As Bangladesh’s annual wet season approaches, IOM is also working to secure infrastructure and boost resilience among Rohingyas and the local community, said the UN agency.

This includes the creation of disaster risk reduction safety committees to warn the refugees of what to expect and how to prepare for the wind and rain that are expected to bring deadly floods and landslides to the Cox’s Bazar camps.

Around 700,000 Rohingyas have fled to Bangladesh to escape violence in Myanmar over the past six months.

Most of them now live in tarpaulin shelters on bare, unstable slopes – ground which will quickly turn to mud when the rains arrive.

Studies prepared by IOM and its partners indicate that at least 100,000 refugees and vulnerable families in the local community face life-threatening risks from landslides and floods.

On March 1, IOM will take part in a one-day emergency simulation to help develop rapid and coordinated responses to emergency situations.

Other participants will include members of the independent, multi-agency Inter Sector Coordination Group (ICSG), UNHCR, government authorities and local agencies.

“With emergency situations inevitable when the rains hit, it’s crucial we work together now to limit disaster as much as possible before it occurs. We need to be able to respond swiftly and effectively during crisis events,” said Manuel Marques Pereira, IOM Emergency Coordinator in Cox’s Bazar.

“It’s also vitally important to support members of the refugee and local communities with training and information in advance, so they’re ready to respond and protect themselves and others when the worst conditions arrive,” he added.
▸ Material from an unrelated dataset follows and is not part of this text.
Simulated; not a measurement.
{"formula": "CrAs2", "space_group": "C2/m", "property": "plasma frequency and Fermi velocity", "method": {"name": "r²SCAN", "program": "The DFT code and BoltzTraP2 26.3.1", "known_error": "In our tests on 28 metals, its plasma frequencies missed the measured ones by 13% in the median and were mostly too high, most of all in the magnets Fe and FeSn, at 1.7 and 2.6 times the measured."}, "notes": ["BoltzTraP2 interpolated the bands from 314 irreducible k-points. The sums over the Fermi surface are at 300 K, without spin–orbit coupling. The plasma frequency is Drude's, unscreened. All electrons are taken to have one mean free path λ, which isn't calculated. Correlations that make electrons heavier are left out.", "These are the figures of the magnetic order that is given, and can change much with that order.", "The remaining notes are on the crystal's structure and ground state.", "A real form can lie above another if it is made at high pressure or temperature. DFT can also misrank two forms, as r²SCAN puts rutile above anatase, and hcp Co above bcc.", "r²SCAN puts the magnetic metals Cr, Fe and Co too low in energy beside many of their compounds, so one that has been made can seem unstable, most of all where that element is among its competing phases.", "r²SCAN can give a metal moments that are too large, or that the real one lacks, and can choose the wrong order."], "caution": "The crystal's structure or ground state is in some doubt; see the notes after the results.", "values": {"plasma_frequency_eV": 2.7, "rms_fermi_velocity_1e5_m_per_s": 3.69, "resistivity_times_mean_free_path_1e-16_ohm_m2": 26.5, "lowest_plasma_frequency_eV": 1.66, "highest_plasma_frequency_eV": 3.64, "resistivity_times_mean_free_path_along_best_axis_1e-16_ohm_m2": 14.5, "resistivity_times_mean_free_path_along_worst_axis_1e-16_ohm_m2": 65.8}, "structure": {"cell": {"a": 8.974, "b": 3.434, "c": 7.483, "beta": 120.58}, "sites": [["Cr", "4i", 0.1598, 0, 0.2034], ["As", "4i", 0.1483, 0, 0.5363], ["As", "4i", 0.4045, 0, 0.0948]], "relaxed_in": "r²SCAN", "starting_structure": "a calculated one from the Materials Project"}, "ground_state": {"method": "r²SCAN", "program": "dft", "energy_above_hull_meV_per_atom": 184, "magnetic_order": "antiferromagnetic"}, "notes_on_the_results": {"notes": ["The plasma frequency is 3.64 eV along b, 2.42 at 2° from a and 1.66 at 2° from the normal to the ab plane, with a root mean square of 2.70.", "The resistivity times λ is 14.5 × 10⁻¹⁶ Ω m² along b, 34.6 along a and 65.8 normal to the ab plane, with a harmonic mean of 26.5.", "The remaining notes are on the crystal's structure and ground state.", "The crystal lies 184 meV per atom above another structure of this formula, one built by analogy with a form of CrSb₂, in space group Pnnm."]}, "run_times": {"this_property": ["r²SCAN single point with band energies, 3 runs (12 atoms, 576 k-points, spin-polarised): from 33 s (bands at 124 k-points) to 48 s (bands at 314 k-points) on 16 vCPUs (AMD EPYC), summing to 2.0 min.", "BoltzTraP2, band interpolation and Boltzmann transport, 2 runs (12 atoms, 12 bands): 5 s (124 irreducible k-points) and 5 s (314 irreducible k-points) on 4 vCPUs (AMD EPYC).", "Together these used 33 vCPU-minutes."]}}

Work to improve roads and drainage, stabilise slopes, protect against further erosion, and upgrade 120,000 shelters before the rains arrive is already underway.
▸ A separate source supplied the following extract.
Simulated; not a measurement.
{"material": "amorphous SiO₂/largely crystalline HfO₂ with an oxide layer of 75% B and 25% Nb", "family": "dipole layers between amorphous silica and largely crystalline hafnia", "design": {"dopant": "Nb", "codopant": "B", "share": 75}, "added_cations_1e14_per_cm2": {"B": 5.44, "Nb": 1.81}, "method": "Learned potentials made this structure. NEP89 quenched the two films, and PET-MAD relaxed them, and then, with every mass set to 25 u, melted the middle of the stack at 5000 K, held it at 3200 K for 4.5 ps, cooled it to 1400 K in 9 ps and then to 100 K, and relaxed it. r²SCAN at 500 eV (PAW, Γ point, dipole correction) then relaxed it for up to 12 steps, towards 0.12 eV/Å. Atoms tagged 0 stayed where the potentials put them, and those tagged 2 moved as one body. The undoped stacks' and crystalline oxides' values were calculated beforehand in the DFT code, with the same PAW files. A threshold shift is the vacuum step of a blank, which is the same stack with a layer of HfO₂, less this stack's.", "check_against_measurements": "This method missed its check: for six elements, differences between mean shifts were 0.32 V off, where 0.25 was allowed and predicting no change gives 0.44. That supports a large change's direction, and not its size. The other quantities are unchecked. No measured shift was compared for B. No measured shift was compared for Nb.", "limits": "There is no silicon channel, gate metal or fixed charge, and the layer was put at the interface by hand. The potentials have no explicit long-range electrostatics. PET-MAD's energies favour large dipoles more than r²SCAN's do, so it probably exaggerates differences between layers. The slab's free faces can set its gap. The melt's height is fixed by an assumed volume for each oxide, which the added thickness mostly repeats.", "note": "This is one small glass. Its step scatters from glass to glass by 0.6 to 1.2 V, depending on the layer, so only the mean of many is a prediction. A state's shares are as the DFT code divides it among the atoms, and another division would give other shares.", "zero_of_the_shifts": "The blank only adds HfO₂ to HfO₂, which should shift nothing, yet its vacuum step lies 0.26 ± 0.05 V from that of the stack with no layer, for an unknown cause. So the zero of these shifts is unsure by about that much, and those from the blank were mostly more negative than the measured ones. This layer's mean shift is negative from the blank and positive from the stack with no layer, so the calculation doesn't show which way it moves a threshold.", "threshold_shift_of_all_cells_V": {"mean": -0.099, "standard_error": 0.079, "cells": 126, "mean_from_the_stack_with_no_layer": 0.168}, "r2SCAN": {"vacuum_step_hafnia_less_silica_eV": 0.098, "slab_gap_eV": 2.933, "highest_filled_state_shares": {"Si": 0.0, "O": 0.96, "Hf": 0.04, "B": 0.0, "Nb": 0.0}, "lowest_empty_state_shares": {"Si": 0.02, "O": 0.33, "Hf": 0.01, "B": 0.02, "Nb": 0.63}, "threshold_shift_V": -1.95, "largest_force_left_eV_per_angstrom": 0.08, "dopants": {"B": {"effective_coordination_number": 3.08, "oxygen_bond_angstrom": 1.383, "share_of_its_oxygens_on_Si": 0.17, "share_of_its_oxygens_on_Hf": 0.56}, "Nb": {"effective_coordination_number": 4.29, "oxygen_bond_angstrom": 1.885, "share_of_its_oxygens_on_Si": 0.4, "share_of_its_oxygens_on_Hf": 0.2}}, "Si_O_Si_bridges": 43, "oxygens_on_one_Si": 10, "O_O_bonds": 0}, "structure_from_the_learned_potentials": {"cell_angstrom": [10.5, 10.5, 29.0], "elements": "Si Si Si O O O O O Si O O O O O O O O O Si O Si O O O Si O O O O O Si O Si O O Si Si O Si Si Si O O O Si O O O Si O O Si O Si Si O O O O O O O O Si O O O Si Si O Si Si Hf O O Hf Hf O Hf O O O O O O Hf O Hf O Hf Hf O O Hf Hf O O O O Hf O O Hf O O O O Hf Hf Hf O Hf O O O O O Hf O O O O O Hf O Hf Hf O Hf O O O Hf O Hf O O O O O Hf O O O B O O Nb O O O O B O B B B O O B Nb O O O O O", "tags": "1010001100100101101101001010101101011000111101100110110100011001010110001221222122211212222212121222111211211122111121211121212211112222212111211111111111111111111111", "positions_angstrom": [[3.665, 8.139, 15.594], [5.356, 6.507, 5.905], [5.496, 1.636, 9.233], [4.18, 5.397, 5.744], [1.628, 4.806, 5.672], [1.114, 8.47, 7.839], [4.897, 2.606, 10.377], [4.454, 3.784, 12.74], [8.049, 5.33, 6.117], [6.78, 2.412, 8.57], [7.942, 8.164, 15.896], [6.089, 2.103, 6.053], [2.906, 4.525, 7.968], [2.082, 2.572, 12.646], [0.042, 10.028, 6.04], [8.977, 3.341, 11.746], [6.232, 4.615, 14.684], [6.75, 5.894, 5.312], [3.133, 5.547, 9.212], [5.576, 9.46, 12.203], [1.043, 8.726, 6.247], [5.516, 8.107, 9.809], [2.514, 9.02, 5.688], [9.442, 9.755, 8.373], [0.333, 1.93, 9.482], [4.476, 9.098, 7.591], [3.417, 9.23, 10.684], [7.927, 3.803, 6.625], [1.935, 10.312, 12.47], [8.487, 1.21, 6.822], [9.81, 4.352, 10.799], [1.524, 1.36, 10.419], [0.017, 8.71, 8.997], [0.032, 5.403, 11.82], [3.513, 2.834, 6.031], [1.368, 1.28, 12.058], [9.065, 1.731, 11.591], [0.571, 7.324, 5.586], [4.574, 1.642, 6.404], [4.758, 7.742, 8.425], [5.022, 3.997, 11.154], [9.389, 1.407, 10.043], [5.664, 0.211, 9.972], [6.509, 4.273, 11.833], [0.358, 5.767, 6.026], [0.341, 3.52, 9.828], [0.769, 9.338, 10.262], [5.62, 6.753, 7.488], [9.351, 6.058, 8.551], [1.939, 5.692, 10.266], [8.848, 5.059, 9.71], [4.083, 9.208, 6.01], [4.403, 5.127, 10.192], [1.481, 6.119, 11.752], [9.804, 0.37, 7.244], [9.727, 7.381, 9.395], [4.896, 7.964, 5.286], [0.142, 5.61, 7.646], [4.504, 1.344, 8.009], [1.517, 1.993, 15.208], [7.716, 0.956, 11.958], [0.369, 1.413, 7.949], [4.37, 0.25, 5.587], [6.065, 3.783, 13.356], [9.456, 5.36, 5.29], [1.55, 7.703, 11.989], [3.315, 7.041, 8.592], [1.943, 9.136, 11.357], [5.022, 9.4, 10.664], [8.207, 6.273, 7.437], [3.06, 4.377, 6.345], [7.349, 2.369, 7.034], [2.916, 0.96, 16.33], [9.844, 5.178, 23.658], [6.347, 7.985, 23.713], [6.628, 1.599, 18.141], [1.097, 9.136, 23.282], [9.846, 10.428, 23.659], [8.094, 3.886, 23.287], [1.799, 1.637, 17.949], [1.096, 7.666, 21.892], [1.094, 5.142, 21.7], [2.844, 5.179, 23.653], [7.95, 3.018, 18.851], [8.046, 9.295, 13.813], [2.846, 1.303, 22.183], [5.388, 3.302, 18.498], [8.098, 9.135, 23.286], [6.342, 2.736, 23.714], [6.345, 1.299, 22.189], [1.095, 3.886, 23.282], [8.093, 2.415, 21.9], [4.169, 1.813, 14.819], [2.846, 6.552, 22.184], [8.015, 4.991, 19.387], [4.604, 10.392, 21.701], [6.575, 10.051, 17.498], [2.846, 7.989, 23.709], [4.601, 5.143, 21.702], [4.596, 3.886, 23.284], [7.143, 5.352, 17.594], [10.019, 4.176, 19.421], [3.438, 2.682, 18.732], [8.096, 7.665, 21.898], [2.374, 4.336, 18.846], [0.775, 6.005, 17.67], [8.095, 5.139, 21.703], [2.413, 5.34, 16.806], [0.969, 10.26, 19.417], [5.655, 4.373, 16.687], [4.598, 7.667, 21.895], [9.843, 1.3, 22.186], [3.055, 1.261, 20.125], [10.18, 8.779, 19.649], [5.254, 8.294, 18.96], [4.388, 5.708, 17.645], [8.095, 10.39, 21.704], [9.905, 2.424, 18.433], [6.345, 5.176, 23.661], [2.736, 6.611, 20.091], [5.966, 0.264, 14.906], [3.615, 5.286, 14.896], [1.094, 10.392, 21.7], [2.908, 3.371, 14.241], [9.849, 7.988, 23.71], [4.433, 10.17, 19.586], [4.599, 9.136, 23.284], [1.093, 2.415, 21.892], [0.971, 5.606, 19.53], [5.197, 7.974, 16.152], [4.372, 0.9, 17.841], [6.418, 6.068, 20.102], [6.347, 6.55, 22.187], [4.596, 2.417, 21.894], [9.845, 6.551, 22.185], [6.346, 10.426, 23.662], [2.847, 10.429, 23.652], [2.477, 5.574, 12.942], [2.844, 2.738, 23.708], [2.697, 9.352, 19.176], [4.597, 6.482, 19.431], [10.224, 2.97, 16.523], [9.846, 2.738, 23.711], [9.529, 6.553, 19.922], [9.258, 7.861, 19.389], [3.556, 7.515, 14.031], [6.319, 2.191, 13.728], [6.748, 10.489, 13.252], [0.139, 10.334, 17.514], [6.103, 0.936, 19.932], [10.298, 1.237, 12.505], [3.496, 3.403, 16.627], [8.43, 9.184, 15.166], [10.207, 1.274, 20.006], [3.244, 6.203, 13.943], [5.631, 1.69, 15.011], [0.746, 3.063, 15.702], [8.608, 0.997, 17.566], [9.171, 10.194, 15.648], [9.473, 0.113, 16.935], [6.681, 8.308, 17.358], [1.293, 4.279, 15.289], [8.13, 7.958, 18.642], [2.631, 7.261, 16.421], [3.171, 9.673, 15.637], [6.148, 2.342, 16.182]]}, "structure_after_r2SCAN": {"cell_angstrom": [10.5, 10.5, 29.0], "elements": "Si Si Si O O O O O Si O O O O O O O O O Si O Si O O O Si O O O O O Si O Si O O Si Si O Si Si Si O O O Si O O O Si O O Si O Si Si O O O O O O O O Si O O O Si Si O Si Si Hf O O Hf Hf O Hf O O O O O O Hf O Hf O Hf Hf O O Hf Hf O O O O Hf O O Hf O O O O Hf Hf Hf O Hf O O O O O Hf O O O O O Hf O Hf Hf O Hf O O O Hf O Hf O O O O O Hf O O O B O O Nb O O O O B O B B B O O B Nb O O O O O", "tags": "1010001100100101101101001010101101011000111101100110110100011001010110001221222122211212222212121222111211211122111121211121212211112222212111211111111111111111111111", "positions_angstrom": [[3.377, 7.986, 15.634], [5.356, 6.507, 5.905], [5.5, 1.634, 9.233], [4.18, 5.397, 5.744], [1.628, 4.806, 5.672], [1.114, 8.47, 7.839], [4.889, 2.577, 10.388], [4.309, 3.716, 12.746], [8.049, 5.33, 6.117], [6.78, 2.412, 8.57], [7.607, 8.056, 15.916], [6.089, 2.103, 6.053], [2.906, 4.525, 7.968], [1.924, 2.533, 12.642], [0.042, 10.028, 6.04], [8.958, 3.312, 11.74], [5.978, 4.512, 14.775], [6.75, 5.894, 5.312], [3.147, 5.536, 9.218], [5.468, 9.478, 12.177], [1.043, 8.726, 6.247], [5.507, 8.102, 9.81], [2.514, 9.02, 5.688], [9.442, 9.755, 8.373], [0.282, 1.916, 9.487], [4.476, 9.098, 7.591], [3.388, 9.288, 10.587], [7.927, 3.803, 6.625], [1.914, 10.27, 12.457], [8.487, 1.21, 6.822], [9.771, 4.332, 10.788], [1.458, 1.319, 10.418], [0.017, 8.71, 8.997], [-0.017, 5.422, 11.77], [3.513, 2.834, 6.031], [1.28, 1.212, 12.052], [8.984, 1.694, 11.584], [0.571, 7.324, 5.586], [4.574, 1.642, 6.404], [4.758, 7.742, 8.425], [4.962, 3.956, 11.202], [9.323, 1.403, 10.024], [5.698, 0.194, 9.924], [6.418, 4.211, 11.943], [0.358, 5.767, 6.026], [0.305, 3.505, 9.818], [0.742, 9.315, 10.277], [5.62, 6.753, 7.488], [9.351, 6.058, 8.551], [1.946, 5.625, 10.263], [8.823, 5.046, 9.688], [4.083, 9.208, 6.01], [4.412, 5.097, 10.196], [1.461, 6.071, 11.735], [9.804, 0.37, 7.244], [9.727, 7.378, 9.387], [4.896, 7.964, 5.286], [0.142, 5.61, 7.646], [4.504, 1.344, 8.009], [1.255, 1.866, 15.178], [7.626, 0.967, 12.0], [0.369, 1.413, 7.949], [4.37, 0.25, 5.587], [5.891, 3.702, 13.433], [9.456, 5.36, 5.29], [1.641, 7.651, 11.922], [3.315, 7.041, 8.592], [1.954, 9.115, 11.326], [4.998, 9.419, 10.624], [8.207, 6.273, 7.437], [3.06, 4.377, 6.345], [7.349, 2.369, 7.034], [2.646, 0.828, 16.321], [9.415, 4.935, 23.699], [5.918, 7.742, 23.754], [6.231, 1.432, 18.188], [0.668, 8.893, 23.323], [9.417, 10.185, 23.7], [7.665, 3.643, 23.328], [1.506, 1.393, 17.905], [0.667, 7.424, 21.933], [0.665, 4.899, 21.741], [2.415, 4.936, 23.694], [7.546, 2.837, 18.908], [7.808, 9.175, 13.812], [2.417, 1.06, 22.224], [4.988, 3.136, 18.527], [7.668, 8.892, 23.327], [5.913, 2.493, 23.755], [5.916, 1.056, 22.23], [0.666, 3.644, 23.322], [7.664, 2.172, 21.941], [3.936, 1.693, 14.793], [2.417, 6.31, 22.224], [7.599, 4.791, 19.47], [4.175, 10.149, 21.742], [6.227, 9.894, 17.507], [2.417, 7.746, 23.75], [4.172, 4.9, 21.743], [4.167, 3.643, 23.325], [6.742, 5.216, 17.669], [9.594, 4.004, 19.426], [3.039, 2.5, 18.769], [7.667, 7.422, 21.938], [1.864, 4.076, 18.827], [0.422, 5.929, 17.732], [7.666, 4.896, 21.744], [2.016, 5.214, 16.846], [0.61, 10.063, 19.468], [5.265, 4.253, 16.749], [4.169, 7.424, 21.936], [9.414, 1.057, 22.227], [2.616, 1.056, 20.146], [9.858, 8.548, 19.707], [4.916, 8.168, 19.016], [3.942, 5.532, 17.749], [7.666, 10.147, 21.745], [9.508, 2.244, 18.461], [5.916, 4.934, 23.702], [2.332, 6.35, 20.133], [5.755, 0.167, 14.905], [3.399, 5.147, 14.974], [0.665, 10.149, 21.74], [2.69, 3.27, 14.287], [9.42, 7.745, 23.75], [4.045, 9.989, 19.63], [4.17, 8.893, 23.325], [0.664, 2.172, 21.933], [0.56, 5.411, 19.571], [4.868, 7.754, 16.25], [4.042, 0.739, 17.883], [5.985, 5.872, 20.143], [5.918, 6.307, 22.228], [4.167, 2.174, 21.935], [9.416, 6.308, 22.226], [5.917, 10.183, 23.703], [2.418, 10.186, 23.693], [2.346, 5.465, 12.972], [2.414, 2.496, 23.748], [2.332, 9.118, 19.232], [4.197, 6.386, 19.493], [9.989, 2.814, 16.573], [9.417, 2.495, 23.752], [9.104, 6.355, 19.967], [8.897, 7.672, 19.444], [3.403, 7.376, 14.071], [6.133, 2.104, 13.772], [6.615, 10.476, 13.274], [-0.294, 10.196, 17.614], [5.704, 0.753, 19.979], [10.207, 1.121, 12.463], [3.146, 3.231, 16.634], [8.123, 9.058, 15.185], [9.828, 1.092, 20.019], [3.087, 6.069, 14.002], [5.378, 1.576, 15.042], [0.478, 2.915, 15.71], [8.203, 0.901, 17.529], [8.855, 10.078, 15.664], [9.086, -0.007, 16.962], [6.368, 8.154, 17.405], [1.006, 4.145, 15.28], [7.777, 7.837, 18.699], [2.264, 7.109, 16.36], [2.926, 9.529, 15.651], [5.818, 2.229, 16.23]]}, "run_times": ["melt and quench of 2 cells with the learned potential PET-MAD, 64 runs (166 atoms): 2,622 to 7,358 s each on 4 vCPUs (AMD EPYC, Intel Xeon).", "r²SCAN relaxation, 128 runs (166 atoms): 108 to 1,376 s each on 16 vCPUs (AMD EPYC, Intel Xeon).", "HSE06 single point, 4 runs (166 atoms): 600 to 848 s each on 16 vCPUs (AMD EPYC, Intel Xeon)."]}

But given the scale of the refugee population, the lack of suitable land, and the challenging environmental conditions, IOM said it will be impossible to move everyone at risk. “Rapid emergency response action will be vital to reduce loss of life.”

To boost resilience in the face of dangerous conditions ahead, at least 650 people from the refugee and local communities are receiving search and rescue, and first aid training from IOM, in conjunction with Bangladeshi Fire Service and Civil Protection Department.
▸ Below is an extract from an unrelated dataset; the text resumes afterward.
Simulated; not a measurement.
{"series": "A molecule breaks one of a surface atom's bonds (the etchant: F₂; the proton's relay: none; the surface: Si(100)-(2×1), with one F on each dimer atom; the site: 1; the atom's end groups: F; the atom's bonds to the solid: 3; the reacting element: C; the kind of bond: one to the solid)", "what_changes": "the bond", "about": "These values are gathered from the members' own records, and the series may have further members that aren't given here. A pair of members is compared in the methods that have both. The methods disagree on it if two put it in opposite orders, each by more than any stated margin, and it's otherwise too close to tell if one is within that margin. Signs are counted likewise. A percentage is null where the mean size is within the margin. Agreement between methods doesn't show that they're right.", "quantities": [{"quantity": "the reaction energy, in eV", "methods_and_checks": ["Plane-wave PAW DFT on slabs in VASP 6.6.1, with no zero-point terms. A learned potential proposed the structures, r²SCAN+rVV10 converged them, and any other method is a single point on those. Where 19 saddles from the same search were set against experiments, mostly for small molecules on silicon and metals, r²SCAN+rVV10's energy from the gas was off by 0.38 eV on average (76% of their mean size), and too low in 18. Against seven measured activation energies of eliminations from silanes, halodisilanes and germanes in the gas, r²SCAN+rVV10 with zero-point terms was off by 0.18 eV on average (8%), and missed our mark on the changes between like reactions (0.28 eV off, or about 100% of their mean size). On those molecules ωB97M-V (7%) and CCSD(T) (5%) met our marks. The highest step of one atom's removal didn't predict the measured activation energies of eight whole etches of Si and SiO₂, and missed our mark. Four of those, all by halogens or their atoms, had a stage for which no path to a stable product was found, and the other four were off by 1.0 eV on average (about 80%). These checks, and any counts of repeated searches, are from calculations in our DFT code, another code. The quickest 15 of 28 steps that were searched afresh in both codes had the same outcomes, and their r²SCAN+rVV10 barriers and other energies differed by a mean 0.012 eV (about 1%), and at most 0.04 eV. The other 13 are pending. RPBE has no dispersion term, so can put a state that dispersion binds, as it does a large adsorbed molecule, far too high. The methods' agreement is therefore also counted without it."], "members": [{"member": "to *Si (a back bond)", "note": "Its own record lists a doubt. A search for the etchant's first reaction there has a record of its own.", "r²SCAN+rVV10": -5.57, "HSE06-D3(BJ)": -5.33, "rev-vdW-DF2": -5.2, "RPBE": -4.51}, {"member": "to *SiF (a dimer bond)", "note": "Its own record lists a doubt. A search for the etchant's first reaction there has a record of its own.", "r²SCAN+rVV10": -7.18, "HSE06-D3(BJ)": -6.96, "rev-vdW-DF2": -6.72, "RPBE": -6.07}], "agreement": {"margin": 0.03, "all methods but RPBE": {"on_each_member's_sign": {"agree": 2, "disagree": 0}, "on_each_pair's_order": {"agree": 1, "disagree": 0}}, "all methods": {"on_each_member's_sign": {"agree": 2, "disagree": 0}, "on_each_pair's_order": {"agree": 1, "disagree": 0}}, "HSE06-D3(BJ) against r²SCAN+rVV10": {"on_each_member's_sign": {"agree": 2, "disagree": 0}, "on_each_pair's_order": {"agree": 1, "disagree": 0}, "mean_difference": 0.23, "mean_absolute_difference_as_percent_of_the_mean_size": 3.6, "mean_absolute_difference_in_changes_between_members_as_percent_of_their_mean_size": 1.2}, "rev-vdW-DF2 against r²SCAN+rVV10": {"on_each_member's_sign": {"agree": 2, "disagree": 0}, "on_each_pair's_order": {"agree": 1, "disagree": 0}, "mean_difference": 0.415, "mean_absolute_difference_as_percent_of_the_mean_size": 6.5, "mean_absolute_difference_in_changes_between_members_as_percent_of_their_mean_size": 5.6}, "RPBE against r²SCAN+rVV10": {"on_each_member's_sign": {"agree": 2, "disagree": 0}, "on_each_pair's_order": {"agree": 1, "disagree": 0}, "mean_difference": 1.08, "mean_absolute_difference_as_percent_of_the_mean_size": 17.0, "mean_absolute_difference_in_changes_between_members_as_percent_of_their_mean_size": 3.1}}}]}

Those trained will act as community focal points in emergency situations, spreading early warning messages for weather events and assisting in first line emergency response.

With landslides and mud expected to cause road closures and blockages of major drains and waterways, it will be crucial to be able to clear these as quickly as possible, said the IOM.

Light machinery will be installed and work crews established at ten strategic points across the district as part of the Site Maintenance Engineering Project – a joint initiative among IOM, UNHCR and WFP, it said.

Meanwhile, IOM is working with local authorities to support early warning systems for refugees and people in host communities.

Communities are also being trained in how to shelter and secure potentially deadly flying debris in the event of cyclones and other severe weather conditions.